Largest Freshman Class: Crowded Hallways and Slow Traffic


Aleksandr Christ and Boston Kellner

Pine Creek students have been experiencing an increase in traffic the first months of school due to the biggest freshman class in Pine Creek history. According to Pine Creek Registrar, Sherry Gregory, the class of 2025 is 514 students, putting the school’s current enrollment at 1,795 students, compared to last year’s 1,616 students.

There are many reasons students are drawn to Pine Creek: state champion athletic teams, award winning arts programs, a large variety of honors and AP courses, and the cybersecurity program now hosted at Pine Creek.  “I moved here for hockey,” said Senior Max Richards. Clubs and other offered activities at this school are thriving this year, and with more students joining than previous years. “I joined DECA because I like business, and want to major in it [in college]” said Junior Kaylee Gonzales. There are 201 students in DECA this year according to adviser Lindsay Edy. Part of this growth is due largely to the size of the freshman class. Freshmen also contribute to overall school spirit. With the freshman class being the biggest, the school spirit has been higher than ever, making chants louder and helping raise the spirit within the school. However, the increase in students is causing some issues within the school, like crowded halls and longer lunch lines. Junior Natalya Tag said “It’s really stressful in the hallways now. I feel like it’s super packed and there’s so much traffic in the morning. I would much rather walk than drive because the parking is so annoying.”

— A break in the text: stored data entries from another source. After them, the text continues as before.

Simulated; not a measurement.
{"formula": "CsCdBr3", "space_group": "Pm-3m", "property": "large polarons", "method": {"name": "r²SCAN+rVV10, by Fröhlich's model and Feynman's solution of it, from the band masses, the Born charges and the vibrations at Γ, with the response to a field in r²SCAN", "program": "dft", "known_error": "In our tests on six simple semiconductors and halides, the electrons' coupling lay within 20% of the value that follows from measurements in five (listed by Devreese, arXiv:cond-mat/0004497) and was half of it in CuCl (whose measured phonon we took from memory), and holes, edges of d or f bands and compounds of Pb, Bi or Po weren't tested."}, "notes": ["Spin–orbit coupling is left out. Where an edge is made of the levels of Br, other than s levels, it can change that carrier's mass severalfold, and the other values change with the mass.", "Masses are in electron masses, at the polar phonons' energy from each band edge, and α is the Fröhlich coupling. The model leaves out short-range forces, which can trap a carrier whatever its α.", "The remaining notes are on the crystal's structure and ground state.", "A real form can lie above another if it is made at high pressure or temperature. DFT can also misrank two forms, as r²SCAN puts rutile above anatase, and hcp Co above bcc.", "The gap of a halide in r²SCAN+rVV10 is typically 25 to 35% too narrow, by our tests."], "caution": "Some of these results are doubtful; see the notes after them.", "structure": {"cell": {"a": 5.494}, "sites": [["Cs", "1a", 0, 0, 0], ["Cd", "1b", 0.5, 0.5, 0.5], ["Br", "3c", 0, 0.5, 0.5]], "relaxed_in": "r²SCAN+rVV10", "starting_structure": "a calculated one from the Materials Project"}, "values": {"electron_frohlich_coupling": 2.4, "electron_polaron_binding_meV": 38, "electron_polaron_mass_m_e": 0.31, "hole_frohlich_coupling": 5.58, "hole_polaron_binding_meV": null, "hole_polaron_mass_m_e": null, "mean_longitudinal_polar_phonon_meV": 15}, "ground_state": {"method": "r²SCAN+rVV10", "program": "dft", "energy_above_hull_meV_per_atom": 18, "magnetic_order": "none"}, "notes_on_the_results": {"notes": ["ε∞ is 3.75 and ε₀ is 11.7, and 1/ε∞ − 1/ε₀, as a mean over directions, is 0.181. The longitudinal polar modes that screen most lie between 11 and 24 meV.", "Electrons, at Γ: the conductivity mass is 0.19, and α uses ⟨√m⟩² = 0.19. Summed over the polar modes, α is 2.40, and with a mean phonon of 15 meV the length √(ħ/2mω) is 36.1 Å. The polaron is bound by 38.2 meV, and its mass is 0.31.", "Holes, at R: the conductivity mass is 0.72, and α uses ⟨√m⟩² = 1.0, over 5 bands. Summed over the polar modes, α is 5.58, and with a mean phonon of 15 meV the length √(ħ/2mω) is 15.6 Å. The polaron is bound by 94.7 meV, and its mass is 10. With the band's anisotropy, the coupling is taken to add to the polaron's mass as α = 7.01 would in a round band. The bands' mixing, which is left out, would make the polaron heavier. By direction and band, the masses run from about 0.25 to 13 or more, so one mass stands for them only roughly. The polaron's binding and mass count as no value, since so strongly coupled a carrier may well trap itself and hop, which a large polaron's model doesn't describe. At 0.57 Å⁻¹ from this edge the band is still within 0.02 eV of it, where even the heaviest fitted mass would put it 0.09 eV away. So the band is flatter along that way than the model takes it to be, or has another valley there, and these carriers' values are rough.", "With so narrow a calculated gap, ε∞ and a light band's mass can be far off, and the polarons' values with them.", "The remaining notes are on the crystal's structure and ground state.", "The crystal lies 18 meV per atom above another structure of this formula, one from the Materials Project in space group P6_3/mmc."]}, "run_times": {"this_property": ["r²SCAN+rVV10 finite-difference Γ-point phonons with their ground state (5 atoms, 5×5×5 k-mesh): 12 s on 16 vCPUs (Intel Xeon).", "r²SCAN DFPT permittivity and Born charges with their ground state (5 atoms, 5×5×5 k-mesh, further k-points of its own for the field's response): 23 s on 4 vCPUs (Intel Xeon).", "r²SCAN+rVV10 single point with band energies, 2 runs (5 atoms, 54 k-points, bands at 49 k-points): 16 s each on 4 vCPUs (Intel Xeon).", "Together these used 6.9 vCPU-minutes."]}}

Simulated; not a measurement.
{"formula": "La3MgPt8", "space_group": "R3m", "property": "relaxed structure and formation energy", "method": {"name": "r²SCAN", "program": "our DFT code", "known_error": "On alloys and other crystals with few anions or none in our tests, it missed measured formation enthalpies by 0.05 eV per atom and volumes by 1.5% on average. Its competing phases and elements may have used any of our builds. Put on one zero, their energies agreed within 0.13 meV per atom in nine of ten, but about one magnetic run in fifty ended in another state."}, "notes": ["A learned potential took the relaxation's first steps, and DFT finished it. No distortion of lower symmetry was looked for, except any that an order of spins or orbitals brings, so the crystal may be unstable against one.", "The values with spin–orbit coupling rest on a further run, with no atom moved. All the others leave it out. In our tests on six compounds, our DFT code and VASP differed by 0.01 eV per atom on average in the coupling's effect on the formation energy.", "The hull is built from a list of measured and predicted phases of these elements, in the same method. Most of those were relaxed by a learned potential and then loosely by DFT, which in a few left the potential's cell as it was.", "In our tests the cohesive energies of 22 transition metals missed by 0.4 eV per atom on average, and a compound carries its elements' errors in proportion.", "The states at the Fermi level are averaged over about 0.1 eV.", "A label such as La1 counts that element's sites, in the structure's order.", "The formation energy is relative to double hcp La, hcp Mg and fcc Pt.", "Our list of phases has no other structure of this formula, so none was compared."], "structure": {"cell": {"a": 5.478, "c": 26.811}, "sites": [["La", "3a", 0, 0, 0], ["La", "3a", 0, 0, 0.1279], ["La", "3a", 0, 0, 0.5119], ["Mg", "3a", 0, 0, 0.6368], ["Pt", "3a", 0, 0, 0.3162], ["Pt", "3a", 0, 0, 0.8168], ["Pt", "9b", 0.1675, 0.8325, 0.3991], ["Pt", "9b", 0.1673, 0.8327, 0.901]], "relaxed_in": "r²SCAN", "before_relaxation": {"source": "a calculated one from the Alexandria database", "space_group": "R3m", "cell": {"a": 5.504, "c": 26.98}, "sites": [["La", "3a", 0, 0, 0], ["La", "3a", 0, 0, 0.128], ["La", "3a", 0, 0, 0.5114], ["Mg", "3a", 0, 0, 0.6359], ["Pt", "3a", 0, 0, 0.3163], ["Pt", "3a", 0, 0, 0.8168], ["Pt", "9b", 0.1673, 0.8327, 0.3995], ["Pt", "9b", 0.1674, 0.8326, 0.9009]]}}, "values": {"formation_energy_eV_per_atom": -1.072, "energy_above_hull_meV_per_atom": 28, "cohesive_energy_eV_per_atom": 5.98, "band_gap_eV": 0.0, "states_at_fermi_level_per_eV_per_atom": 0.43, "unenhanced_sommerfeld_coefficient_mJ_per_K2_per_mol_of_atoms": 1.01, "density_g_per_cm3": 14.31, "volume_Å3_per_atom": 19.35, "magnetic_order": "none", "formation_energy_with_spin_orbit_eV_per_atom": -1.046, "band_gap_with_spin_orbit_eV": 0.0, "states_at_fermi_level_with_spin_orbit_per_eV_per_atom": 0.45, "dimensions_of_bonding": 3, "is_polar": true, "nearest_neighbours_Å": {"Pt–Pt": 2.7, "Mg–Pt": 3.01, "La–Pt": 3.09}, "neighbours": {"La1": "12 Pt (3 at 3.09, 3 at 3.20 and 6 at 3.26 Å), 3 Mg at 3.26 Å and 1 La at 3.43 Å", "La2": "12 Pt (6 at 3.21, 3 at 3.22 and 3 at 3.26 Å) and 4 La (1 at 3.43 and 3 at 3.44 Å)", "La3": "12 Pt (6 at 3.12, 3 at 3.25 and 3 at 3.42 Å), 1 Mg at 3.35 Å and 3 La at 3.44 Å", "Mg": "12 Pt (3 at 3.01, 3 at 3.18 and 6 at 3.31 Å) and 4 La (3 at 3.26 and 1 at 3.35 Å)", "Pt1": "6 Pt (3 at 2.70 and 3 at 2.73 Å), 3 Mg at 3.18 Å and 3 La at 3.20 Å [icosahedron]", "Pt2": "6 Pt at 2.76 Å and 6 La (3 at 3.22 and 3 at 3.25 Å) [icosahedron]", "Pt3": "6 Pt (3 at 2.73, 2 at 2.75 and 1 at 2.76 Å), 1 Mg at 3.01 Å and 5 La (2 at 3.21, 2 at 3.26 and 1 at 3.42 Å) [icosahedron]", "Pt4": "6 Pt at 2.70 to 2.76 Å, 4 La (1 at 3.09, 2 at 3.12 and 1 at 3.26 Å) and 2 Mg at 3.31 Å [icosahedron]"}, "lowest_mixture_of_other_formulas": [{"formula": "La7Pt16", "space_group": "I-42m", "share_of_atoms": 0.789, "formation_energy_eV_per_atom": -1.148, "structure_is_by_analogy": true}, {"formula": "MgPt", "space_group": "P4/mmm", "share_of_atoms": 0.167, "formation_energy_eV_per_atom": -0.912, "structure_is_by_analogy": true}, {"formula": "La2Pt7", "space_group": "R-3m", "share_of_atoms": 0.044, "formation_energy_eV_per_atom": -0.962, "structure_is_by_analogy": true}], "energy_above_that_mixture_meV_per_atom": 28}, "notes_on_the_results": {"notes": ["The relaxed crystal is itself among the listed phases, one from Alexandria.", "No lower state came from starting with parallel spins."]}, "run_times": {"relaxation_and_ground_state": ["The learned potential PET-MAD, first guess at the structure, which DFT may not use (12 atoms): 14 s on 4 vCPUs (AMD EPYC).", "Our DFT code, r²SCAN single point, 5 runs (12 atoms): from 18 s (49 k-points, spin-polarised) to 43 s (500 k-points) on 4 vCPUs (AMD EPYC), summing to 2.4 min.", "Our DFT code, r²SCAN relaxation (12 atoms, 196 k-points, 5 steps): 17 s on 16 vCPUs (AMD EPYC).", "Our DFT code, r²SCAN single point with band energies (12 atoms, 196 k-points, bands at 98 k-points): 17 s on 16 vCPUs (AMD EPYC).", "Our DFT code, r²SCAN single point with density of states (12 atoms, 108 k-points, 864-point k-mesh for the density of states): 14 s on 16 vCPUs (AMD EPYC).", "Our DFT code, r²SCAN+SOC single point with density of states (12 atoms, 108 k-points, 864-point k-mesh for the density of states): 41 s on 16 vCPUs (AMD EPYC).", "Together these used 34 vCPU-minutes."]}}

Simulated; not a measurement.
{"series": "The ideal strength of LiNbO3-type crystals in shear on (1 1 -2 0) along [1 -1 0 0]", "what_changes": "the crystal", "about": "These values are gathered from the members' own records, and the series may have further members that aren't given here. A pair of members is compared in the methods that have both. The methods disagree on it if two put it in opposite orders, each by more than any stated margin, and it's otherwise too close to tell if one is within that margin. Signs are counted likewise. A percentage is null where the mean size is within the margin. Agreement between methods doesn't show that they're right.", "quantities": [{"quantity": "the peak stress, in GPa", "methods_and_checks": ["The ideal strength is the first peak of the true stress against the engineering strain, along a path that keeps the cell's periodicity and the symmetry that the load leaves. It is an upper bound for a crystal with no defects, and real ones usually fail far below it. Each functional followed its own path in VASP 6.6.1 (a patched build), but any value of HSE06's is an estimate from a single point. On the cases calculated so far, the main method missed its check against published measurements, most of them taken from abstracts or at second hand: a crystal's lowest limit in shear differed from the stress at an indenter's first pop-in by 35% (2.9 GPa) at the median of 12 crystals, and was the higher in 9, and the order was right in 77% of the pairs whose measurements differ by over 30%."], "members": [{"member": "LiNbO3-type LiNbO3", "r2SCAN": 9.11, "PBEsol": 9.0, "RPBE": 4.57, "HSE06": 8.22}, {"member": "LiNbO3-type LiTaO3", "note": "In r²SCAN the path becomes unstable at about 17.2% strain and 11.8 GPa, which is 99% of its highest stress, by a long elastic wave that runs along about (0, 0.4, 0.9) in x, y and z and moves the atoms along (0.9, 0.3, 0.3). So the crystal's strength is at most that stress.", "r2SCAN": 11.9, "PBEsol": 11.5, "RPBE": 6.87, "HSE06": 11.1}], "agreement": {"margin": 0.2, "all methods": {"on_each_member's_sign": {"agree": 2, "disagree": 0}, "on_each_pair's_order": {"agree": 1, "disagree": 0}}, "PBEsol against r2SCAN": {"on_each_member's_sign": {"agree": 2, "disagree": 0}, "on_each_pair's_order": {"agree": 1, "disagree": 0}, "mean_difference": -0.255, "mean_absolute_difference_as_percent_of_the_mean_size": 2.4, "mean_absolute_difference_in_changes_between_members_as_percent_of_their_mean_size": 10.4}, "RPBE against r2SCAN": {"on_each_member's_sign": {"agree": 2, "disagree": 0}, "on_each_pair's_order": {"agree": 1, "disagree": 0}, "mean_difference": -4.79, "mean_absolute_difference_as_percent_of_the_mean_size": 45.5, "mean_absolute_difference_in_changes_between_members_as_percent_of_their_mean_size": 17.6}, "HSE06 against r2SCAN": {"on_each_member's_sign": {"agree": 2, "disagree": 0}, "on_each_pair's_order": {"agree": 1, "disagree": 0}, "mean_difference": -0.845, "mean_absolute_difference_as_percent_of_the_mean_size": 8.0, "mean_absolute_difference_in_changes_between_members_as_percent_of_their_mean_size": 3.2}}}, {"quantity": "the strain at the peak, in per cent", "methods_and_checks": ["The ideal strength is the first peak of the true stress against the engineering strain, along a path that keeps the cell's periodicity and the symmetry that the load leaves. It is an upper bound for a crystal with no defects, and real ones usually fail far below it. Each functional followed its own path in VASP 6.6.1 (a patched build), but any value of HSE06's is an estimate from a single point. On the cases calculated so far, the main method missed its check against published measurements, most of them taken from abstracts or at second hand: a crystal's lowest limit in shear differed from the stress at an indenter's first pop-in by 35% (2.9 GPa) at the median of 12 crystals, and was the higher in 9, and the order was right in 77% of the pairs whose measurements differ by over 30%."], "members": [{"member": "LiNbO3-type LiNbO3", "r2SCAN": 17.5, "PBEsol": 17.5, "RPBE": 14.4}, {"member": "LiNbO3-type LiTaO3", "note": "In r²SCAN the path becomes unstable at about 17.2% strain and 11.8 GPa, which is 99% of its highest stress, by a long elastic wave that runs along about (0, 0.4, 0.9) in x, y and z and moves the atoms along (0.9, 0.3, 0.3). So the crystal's strength is at most that stress.", "r2SCAN": 17.5, "PBEsol": 17.5, "RPBE": 13.0}], "agreement": {"margin": 2.0, "all methods": {"on_each_member's_sign": {"agree": 2, "disagree": 0}, "on_each_pair's_order": {"agree": 0, "disagree": 0, "too_close_to_tell": 1}}, "PBEsol against r2SCAN": {"on_each_member's_sign": {"agree": 2, "disagree": 0}, "on_each_pair's_order": {"agree": 0, "disagree": 0, "too_close_to_tell": 1}, "mean_difference": 0.0, "mean_absolute_difference_as_percent_of_the_mean_size": 0.0, "mean_absolute_difference_in_changes_between_members_as_percent_of_their_mean_size": null}, "RPBE against r2SCAN": {"on_each_member's_sign": {"agree": 2, "disagree": 0}, "on_each_pair's_order": {"agree": 0, "disagree": 0, "too_close_to_tell": 1}, "mean_difference": -3.8, "mean_absolute_difference_as_percent_of_the_mean_size": 21.7, "mean_absolute_difference_in_changes_between_members_as_percent_of_their_mean_size": null}}}]}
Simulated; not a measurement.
{"formula": "ErBiW2O9", "space_group": "Pnma", "property": "relaxed structure and ground state", "method": {"name": "SCAN", "program": "VASP 6.6.1", "in_general": "The crystal is relaxed with density functional theory in VASP, a plane-wave PAW code, using SCAN, a meta-GGA functional, with spin. DFT starts from a learned potential's guess (PET-MAD or PET-OMat) where that lies near the starting structure, and from the starting structure too where the guess goes far. A few collinear magnetic orders are tried wherever a moment survives, and the relaxation keeps the starting symmetry unless such an order lowers it. All this is at 0 K, for perfectly ordered crystals, without zero-point energy, spin–orbit coupling, a Hubbard U or long-range dispersion forces. VASP gives the energies, forces and stresses, and our own optimiser moves the atoms and the cell, with the stress corrected for the finite cutoff.", "caveats": ["Holding 4f in the core can leave false steps in formation energy against La and Lu, which keep it in the valence. We haven't measured them in SCAN. A frozen 4f shell overstates the lanthanides' contraction. In our r²SCAN tests against measured cells, insulators' volumes were typically 2% too large with Pr or Nd and 1 to 2% too small with Dy to Tm, against 0.5% too large with Y, La or Lu.", "Spin–orbit coupling, which is left out, may narrow this gap. In our tests on 266 insulators with bismuth, pooled over methods from PBE and r²SCAN to hybrids and G₀W₀, it took 0.45 eV off the gap in the median, and up to 1.7.", "Our PAW files hold the 4f electrons of Er in the core, as those of a trivalent ion, so its 4f moments and levels are left out unless a method treats that shell by name."]}, "notes": ["Er is calculated as trivalent, with its 4f electrons held in the core, so their moment and levels are left out.", "Holding 4f in the core can leave false steps in formation energy against La and Lu, which keep it in the valence. We haven't measured them in SCAN. A frozen 4f shell overstates the lanthanides' contraction. In our r²SCAN tests against measured cells, insulators' volumes were typically 2% too large with Pr or Nd and 1 to 2% too small with Dy to Tm, against 0.5% too large with Y, La or Lu."], "values": {"volume_Å3_per_atom": 13.46, "density_g_per_cm3": 8.42, "formation_energy_eV_per_atom": -2.469, "band_gap_eV": 3.39, "least_direct_gap_eV": 3.58, "magnetic_order_without_4f_moments": "none"}, "structure": {"cell": {"a": 31.71, "b": 5.603, "c": 3.94}, "sites": [["Er", "4c", 0.1678, 0.25, 0.2379], ["Bi", "4c", 0.0282, 0.25, 0.7909], ["W", "4c", 0.2936, 0.25, 0.298], ["W", "4c", 0.4198, 0.25, 0.7954], ["O", "4c", 0.2384, 0.25, 0.2259], ["O", "4c", 0.2972, 0.25, 0.7471], ["O", "4c", 0.4259, 0.25, 0.2461], ["O", "8d", 0.0293, 0.521, 0.2389], ["O", "8d", 0.1142, 0.5008, 0.2383], ["O", "8d", 0.1788, 0.0281, 0.732]], "relaxed_in": "SCAN", "starting_structure": "a calculated one from the Materials Project", "before_relaxation": {"space_group": "Pnma", "cell": {"a": 32.713, "b": 5.749, "c": 3.916}, "sites": [["Er", "4c", 0.1672, 0.25, 0.2399], ["Bi", "4c", 0.0267, 0.25, 0.7732], ["W", "4c", 0.2934, 0.25, 0.2684], ["W", "4c", 0.42, 0.25, 0.7629], ["O", "4c", 0.2382, 0.25, 0.2359], ["O", "4c", 0.2977, 0.25, 0.7479], ["O", "4c", 0.4267, 0.25, 0.2486], ["O", "8d", 0.0294, 0.5198, 0.2442], ["O", "8d", 0.1143, 0.5002, 0.2429], ["O", "8d", 0.1787, 0.0309, 0.7379]]}}, "notes_on_the_results": {"notes": ["Relaxed ErBiW₂O₉: space group Pnma, 52 atoms in the primitive cell, 13.46 Å³ per atom, 8.42 g/cm³", "Neighbours: Er has 7 O at 2.21 to 2.37 Å [2 more O at 3.01 Å]. Bi has 6 O (2 at 2.23, 2 at 2.33 and 2 at 2.65 Å) [2 more O at 3.16 Å]. W1 has 5 O (2 at 1.77, 2 at 1.81 and 1 at 2.17 Å) [WO₅ trigonal bipyramid]. W2 has 6 O (3 at 1.78 to 1.79 and 3 at 2.07 to 2.17 Å) [WO₆ octahedron, uneven bonds, angles 76 to 103°]. O1 and O5 have 1 W at 1.77 to 1.78 Å and 1 Er at 2.21 to 2.24 Å. O2 and O3 have 2 W (1 at 1.77 to 1.79 and 1 at 2.17 Å) (169 to 173° apart). O4 has 1 W at 2.07 Å and 3 Bi (1 at 2.23, 1 at 2.33 and 1 at 2.65 Å). O6 has 1 W at 1.81 Å and 2 Er at 2.34 and 2.37 Å. The shortest Bi–W distance is 3.45 Å, Er–W 3.51 Å, Bi–Bi 3.71 Å, Er–Er 3.94 Å and W–W 3.94 Å.", "Formation energy: −2.469 eV per atom, from hcp Er (space group P6_3/mmc, with weak ferromagnetic 5d moments in SCAN), rhombohedral Bi (space group R-3m), bcc W (space group Im-3m) and O₂ molecules.", "Magnetism: no moments survive from a start with parallel spins. Er's 4f moment is left out, since its 4f electrons are held in the core.", "Band gap (SCAN): 3.39 eV, indirect, from a point near k = (0, 0.43, 0.5) to Γ. The least direct gap is 3.58 eV, at a point near k = (0, 0, 0.42). Spin–orbit coupling, which is left out, may narrow this gap. In our tests on 266 insulators with bismuth, pooled over methods from PBE and r²SCAN to hybrids and G₀W₀, it took 0.45 eV off the gap in the median, and up to 1.7. Here k is in the reciprocal axes of the conventional cell."]}, "run_times": {"this_calculation": ["The learned potential PET-OMat, first guess at the structure, which DFT may not use (52 atoms): 13 s on 4 vCPUs (AMD EPYC).", "VASP, SCAN single point, 2 runs (52 atoms): 31 min (36 k-points) and 2.5 h (18 k-points, spin-polarised, light settings) on 16 vCPUs (AMD EPYC).", "The learned potential PET-OMat, finite-difference Hessian to precondition DFT's relaxation (52 atoms): 18 s on 4 vCPUs (AMD EPYC).", "VASP, SCAN relaxation (52 atoms, 18 k-points, 16 steps): 4.5 h on 16 vCPUs (AMD EPYC).", "VASP, SCAN single point with band energies (52 atoms, 20 k-points, bands at 130 k-points): 3.9 h on 16 vCPUs (AMD EPYC).", "Together these used 183 vCPU-hours."]}}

Many students are impacted by the traffic rush, causing tardies and complicating morning schedules. “I get to school by biking every morning, and it is usually tough for me to cross streets when all the cars are in the way. It is very annoying that most of the drivers don’t have the consideration to stop or get off the cross walks,” said Freshman Avignon Zehnder.
Parking has also become harder to navigate due to the traffic, as many more spots are now taken. Crossing the main intersections like Powers has become more dangerous for students as a result of the increased traffic. Students have to leave early, such as 20-30 minutes before school starts just to arrive at class on time. “I think it’s kind of ridiculous it took me 30 minutes to get out of the parking lot the other day.” said senior Max Richards, who lives 5 minutes away, yet commutes for twenty minutes to get to school.